She and her colleagues spent a little over two weeks in the U.S. in December 2019, spending four working days in Washington, DC, three in Kalamazoo, Michigan, and two in Providence, Rhode Island. In Washington, the meeting brought together specialists from the World Bank’s Education and Technology sector, two not-for-profits offering tools and techniques in media literacy, and two think tanks. In Kalamazoo, they met with communications professors at Western Michigan University, an NGO empowering youth through the media, and a school focusing on at-risk youth.
In their first two city stops, the IVLP participants visited four high schools. Two visits took place in suburban Washington, where one school concentrates on technical and specialized skills and the second offers students a special curriculum focused on identifying and debunking disinformation. In Kalamazoo, they visited a high school journalism class that publishes the school newspaper and the Department of Technology that provides e-learning support at a nearby suburban school.
At the final stop in Providence, a full day was spent in a workshop led by the well-respected Director of the University of Rhode Island’s Media Education Lab, Dr. Renee Hobbs. Based on current research, she presented globally renowned practices in digital and media literacy. The visitors also toured a Summit, sponsored by the University’s Department of Education Computer Science program, that showcased Rhode Island’s initiative bringing computer science learning to all students.

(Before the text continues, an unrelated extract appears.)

Values estimated by a neural network for real and hypothetical materials (not first-principles results)

SrBrF in Ama2 was studied in ML-r2SCAN and r2SCAN+rVV10, where its refractive index n equals 1.71. Within ML-r2SCAN and r2SCAN+rVV10, CoGaHfS5 in P-1 is found to have a refractive index n of 3.05. V$_2$MgSr$_3$O$_9$ in P-3m1 was studied in ML-HSE06, where its refractive index n equals 2.24. MnZrY$_3$Sb$_3$Se$_6$ in P2$_1$3 was studied in ML-r2SCAN, where its refractive index n equals 3.60. Nb2O5 in Pmmn was studied in ML-r2SCAN, where its refractive index n equals 2.22. Sn$_2$Ca$_2$AsP$_3$ in C2 was studied in ML-r2SCANh, of the electrons alone, at long wavelengths, where its refractive index n equals 2.87. EuBiBa$_2$O$_6$ in I4/m was studied in ML-PBEsol+U, where its refractive index n equals 2.34. LaPSe in Pnma was studied in ML-r2SCAN, where its refractive index n equals 3.16. HYO$_2$ in Pna2$_1$ was studied in ML-r2SCAN, of the electrons alone, at long wavelengths, where its refractive index n equals 1.85. Within ML-HSE06, Nd2Al3B3O12 in Fmmm is found to have a refractive index n of 1.82. Within ML-r2SCAN+U and HSE06, P2Si4O11 in P-1 is found to have a refractive index n of 1.546. Ti$_4$K$_2$O$_9$ in C2/m was studied in ML-r2SCANh, of the electrons alone, at long wavelengths, where its refractive index n equals 1.96. Tl$_3$Sb$_2$Cl$_9$ in P-3m1 was studied in ML-r2SCAN and r2SCAN+rVV10, where its refractive index n equals 2.09. Zn$_2$CaO$_3$ in C2/m was studied in ML-r2SCAN, where its refractive index n equals 2.05. Within ML-r2SCAN, BaGeS$_2$ in R32 is found to have a refractive index n of 2.48. W$_3$HfSe$_5$Cl$_5$ in P1 was studied in ML-r2SCAN, of the electrons alone, at long wavelengths, where its refractive index n equals 2.63. Within ML-HSE06, on the structure from r2SCAN+U+rVV10, of the electrons alone, at long wavelengths, W$_2$V$_3$YO$_{15}$ in P2$_1$/c is found to have a refractive index n of 1.88. Within ML-r2SCAN, of the electrons alone, at long wavelengths, In$_3$Cd$_3$Pb$_3$Cs$_2$KS$_{12}$ in Imma is found to have a refractive index n of 2.64. Within ML-HSE06, Sr$_3$Li$_4$H$_{12}$WN$_9$ in Pc is found to have a refractive index n of 1.88. La$_2$GeTeO$_8$ in I-4 was studied in ML-r2SCAN, where its refractive index n equals 1.98. Al$_2$Ti$_7$Mg$_9$O$_{26}$ in R-3 was studied in ML-PBE0, of the electrons alone, at long wavelengths, where its refractive index n equals 1.96. VKF$_3$ in Pm-3m was studied in ML-HSE06, where its refractive index n equals 1.499. Within ML-HSE06, BaCl$_2$F$_8$ in I-4 is found to have a refractive index n of 1.553. AlCoO$_3$ in R32 was studied in ML-r2SCAN+U and HSE06, where its refractive index n equals 2.19.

Returning home, Eugenie summed up her lessons learned, addressing both fellow teachers and the Ministry of Education by sharing them online, through a series of four articles on LinkedIn. Below are the articles and some if her key thoughts:
- Five Lessons Learned from Public–Public and Public–Private Partnerships
- For successful digital learning, infrastructure, good content, well-trained teachers, and a clear vision are all required
- Libraries can be transformed into institutions where literacy and digital literacy should go hand-in-hand
- Six Best Practices on how High Schools can Design their Digital Curriculum and Support Teachers
- Design programs combining media specialists and school teachers teaching media literacy
- Integrate language lessons with digital literacy
- Six Lessons on Researching Different Educational Methods for Teaching Digital Skills and Technology
- Classroom teachers, equipped and supported in using digital technology and learning resources, will be successful
- How a message is delivered determines how it is received
- Digital teaching standards are a mess and digital education goals are a moving target
- Five Key Takeaways on Similarities and Differences between Dutch and American Education
- Digitization is everywhere and requires a proactive coherent policy
- Develop together and learn from each other
- We as teachers know that not everything of value is measurable
One of the great learning experiences with Eugenie’s IVLP trip was the intervision or collegial consultation shared among the 13 colleagues. “What made it so special was to look at the same theme with colleagues from different backgrounds,” she shared. The scheduled meetings “were given great added value with the many conversations we had as a group afterwards.”
Her sentiments are best demonstrated in her Twitter hashtag (#mooionderwijsmakjesamen), which translated to English reads: Collaboration is always needed to make meaningful future proof education.
The Netherlands is working on a new curriculum for children ages four to 18. Digital literacy is not yet part of the learning areas, but it is one of the subjects Eugenie is advocating to get online.
Meridian implements programs like this IVLP visit in the belief that the world is safer, more secure and engaged when leaders can collaborate across countries and cultures.